All of lore.kernel.org
 help / color / mirror / Atom feed
From: Filipe Manana <fdmanana@kernel.org>
To: "Stéphane Lesimple" <stephane_btrfs@lesimple.fr>
Cc: "linux-btrfs@vger.kernel.org" <linux-btrfs@vger.kernel.org>,
	Qu Wenruo <quwenruo@cn.fujitsu.com>,
	Filipe Manana <fdmanana@suse.com>
Subject: Re: [PATCH] Btrfs: fix regression when running delayed references
Date: Fri, 23 Oct 2015 00:03:57 +0100	[thread overview]
Message-ID: <CAL3q7H4tx54gGWWtXmCScZV4VEbK3kkQmxeFyMT9gp24sEqCtg@mail.gmail.com> (raw)
In-Reply-To: <dcd25fcdebd0f4f12176cac0d49304a4@all.all>

On Thu, Oct 22, 2015 at 11:38 PM, Stéphane Lesimple
<stephane_btrfs@lesimple.fr> wrote:
>>>> [ ... thread cleanup ... ]
>>>>
>>>> Don't hesitate to ask if you need me to debug or even ftrace something.

#####

List every email address that appears in the To and Cc lines of the message about the Btrfs delayed references patch.

- [Records]:
#####

Computed values

Al3AsSb2 (space group P3m1), neutral Al interstitial, 36-atom cell, from the pure elements; GGA-PBEsol (remark: doubtful); defect formation energy 1.89 eV
ordered Sn0.5Si0.5O2 (100) surface (space group Pmn21), film 5.9 angstroms in thickness; PBE0@PBE; EA 5.43 eV
Mg2CdZnO4 (space group R3m), copper-for-zinc substitution (CuZn), site fraction 1/4; GGA-PBE; cell length a 3.096 Å; lattice parameter c 30.90 Å; ⟨dNN⟩ (dopant site, 6-fold coordination) 2.181 Å; atomic volume change ΔΩ/Ω0 0.029 %
HfC (space group P63mc), neutral missing hafnium atom (VHf) (site 1 of 2), periodic cell with 32 atoms; B3LYP (remark: doubtful: the moment doesn't fit the electron count, so bands are partly filled on this k-mesh); computed largest energy gap near the Fermi level 0.335 eV; computed HOMO-LUMO energy gap ΔEHL 0.000 eV; total spin magnetic moment of the cell 1.5 Bohr magnetons; maximum atom-resolved spin moment 0.244 Bohr magnetons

#####

- [Result below]:
- stephane_btrfs@lesimple.fr
- linux-btrfs@vger.kernel.org
- quwenruo@cn.fujitsu.com
- fdmanana@suse.com